During their run of dominance, the Patriots rarely have been seen as sentimental favorites outside New England. Fans in other cities still take to radio call-in shows and Internet message boards to assail Belichick and the Patriots for the Spygate videotaping scandal that was uncovered during the 2007 season. But even if these Patriots are far removed from being the popular underdogs who upset the St.

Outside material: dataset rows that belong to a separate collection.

Ge1 In1 S5 Ta1 (P-1) was studied in r2SCAN shifted to the HSE06 gap, where its principal refractive index at 589 nm (axis inclined 41° to c) equals 2.81, its principal refractive index at 589 nm (11° from b) equals 3.44 and its principal refractive index at 589 nm (axis inclined 52° to c) equals 4.07.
When AgBC4N4 (P-43m) is calculated with SCAN+rVV10, the volume is 18.5 Å³/atom.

tetragonal PbBa4O5 (I4), biaxially strained by +1% in the (001) plane by DFT (PBEsol) (remark: without LO-TO splitting) → ω_max(Γ) 369 cm-1
half-Heusler TiIrAs (F-43m), at 2 GPa by DFT-LDA → lowest optical phonon frequency at Γ (imaginary shown as negative) 215.8 cm-1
Calculated properties

Compound	Symmetry	System	Theory	Remark	Volume per atom [Å^3/atom]	experiment
Pb₃S₂Se	P-3m1, no. 164	-	PET-MAD-S 1.6 (machine-learned potential)	-	28	-
NbSiC2	P63mc	-	r2SCAN	-	12	-
TiWNa₂S₄	P3m1, no. 156	at 1 gigapascals	MACE-MPA-0 (machine-learned potential)	-	19	-
InCuGa₂O₄	P-6m2, no. 187	-	PBE+U	-	12	-
Ga₃PAsSb	P3m1, no. 156	-	PBE+D3	-	24	-
BaAgBi	P6₃/mmc, no. 194	-	PET-OMat-S (machine-learned potential)	-	34	volume = 32.39 Å³/atom (diffraction)
Ag₂CoNiF₇	C2/m, no. 12	-	PBE+U	-	13	-
CuInSSe	Pmm2	-0.75% uniaxial strain along [100]	MACE-MPA-0 (machine-learned potential)	-	24	-
Cd₂SSe	P3m1, no. 156	+1.5% (11-20) biaxial strain	PBEsol	-	27	-
AlBNAs	P-6m2, no. 187	at 3 gigapascals	PET-OMAD-S+D3(BJ) (machine-learned potential)	-	13	-
Co₂RuO₄	Imma, no. 74	-2% uniaxial strain parallel to [010]	CHGNet 0.3.0 (machine-learned potential)	-	10	-
MnWAl₂	P4/mmm, no. 123	-	PBEsol	-	14	-
Mn₂NiAuAs₂	R3m, no. 160	-	PET-OMat-S (machine-learned potential)	-	17	-
PVO₄	I4₁/a, no. 88	-	PET-OMAD-S (machine-learned potential)	-	9	PVO4 (Cmcm): volume = 10.65 Å³/atom (diffraction)
Cu₂Sb	P4/nmm, no. 129	-	PET-OMat-S (machine-learned potential)	-	16	volume = 16.28 Å³/atom (diffraction)
IrAl	P3m1, no. 156	-2% (0001) biaxial strain	MACE-MPA-0 (machine-learned potential)	-	14	-
elpasolite (K₂NaAlF₆)	-	-2.25% (111) biaxial strain	LDA	-	12	unstrained K2NaAlF6 (Fm-3m): volume = 13.36 Å³/atom (diffraction)
Ti₂SSeTe₂	P3m1, no. 156	-	PBE+D3(BJ)	-	22	-
Cd₂HfGeO₆	R3, no. 146	at 4 gigapascals	PET-OMAD-S (machine-learned potential)	-	11	-
KLaRu₂O₆	P4/mmm, no. 123	-	PBE	-	12	-
NiAs-type SnCu	P63/mmc	-	PBE	-	19	volume = 19.33 Å³/atom (diffraction)
Ga3Al3N4P2	Cm	-	vdW-DF-C09	-	14	-
Cs₂ZnBr₄	Pnma, no. 62	-	PET-MAD-S 1.6 (machine-learned potential)	-	38	volume = 38.24 Å³/atom (diffraction)
Mg₄SSeTe₂	P-42m, no. 111	-1% (001) biaxial strain	LDA	-	27	-
CoZn₅O₆	P3m1, no. 156	+1% (0001) biaxial strain	rigid-ion Morse (force field)	-	12	-
ZrWN₂	P-6m2, no. 187	-	PET-OMat-S (machine-learned potential)	-	13	-
SnWO₅	I4mm, no. 107	at 15 gigapascals	vdW-DF-cx	doubtful: it relaxed to a cell whose proportions differ from the given one's by over 8%	14	-
InN	P-6m2, no. 187	at 3 gigapascals	r2SCAN	-	13	InN (P63mc) at ambient pressure: volume = 15.39 Å³/atom (diffraction)
ZrGeSi₂O₈	C2/m, no. 12	at 4 gigapascals	PBEsol	-	9	-
W	-	-0.75% (110) biaxial strain	PET-MAD-S 1.6 (machine-learned potential)	-	16	unstrained W (Im-3m): volume = 15.85 Å³/atom (diffraction)
YbZnS₂	R-3m, no. 166	at 6 gigapascals	PBE	-	18	-
Ca₂InTaO₆	P4/mmm, no. 123	-	PBE	-	14	-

Calculations on the silver(111) surface (t_film = 4.8 Å) with PBEsol yield an average DOS within approximately ±0.2 eV of the Fermi level of 0.305 states/eV per atom.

Louis Rams and their “Greatest Show on Turf” in February 2002, the stretch of on-field excellence crafted by Belichick and Brady will be remembered as one of the NFL’s most enduring dynasties.
“If you don’t rank them right up there with the [Vince] Lombardi-era Packers and the Bill Walsh-era 49ers, you would be wrong,” said former Washington Redskins quarterback Joe Theismann. “That’s the stratosphere you have to talk about, with what Bill has accomplished and what Tom has accomplished.”
Lombardi, with Bart Starr as his quarterback in Green Bay, coached the Packers to five NFL titles plus victories in the first two Super Bowls in nine seasons between 1959 and ’67. Walsh, with Joe Montana at quarterback, coached the 49ers to three Super Bowl triumphs in 10 seasons between 1979 and ’88.
Three coach-and-quarterback combinations — the Cowboys’ Tom Landry and Roger Staubach, the Steelers’ Chuck Noll and Terry Bradshaw and the Bills’ Marv Levy and Jim Kelly — reached four Super Bowls together. They will be surpassed by Belichick and Brady, who are attempting to match the four Super Bowl wins by Noll and Bradshaw.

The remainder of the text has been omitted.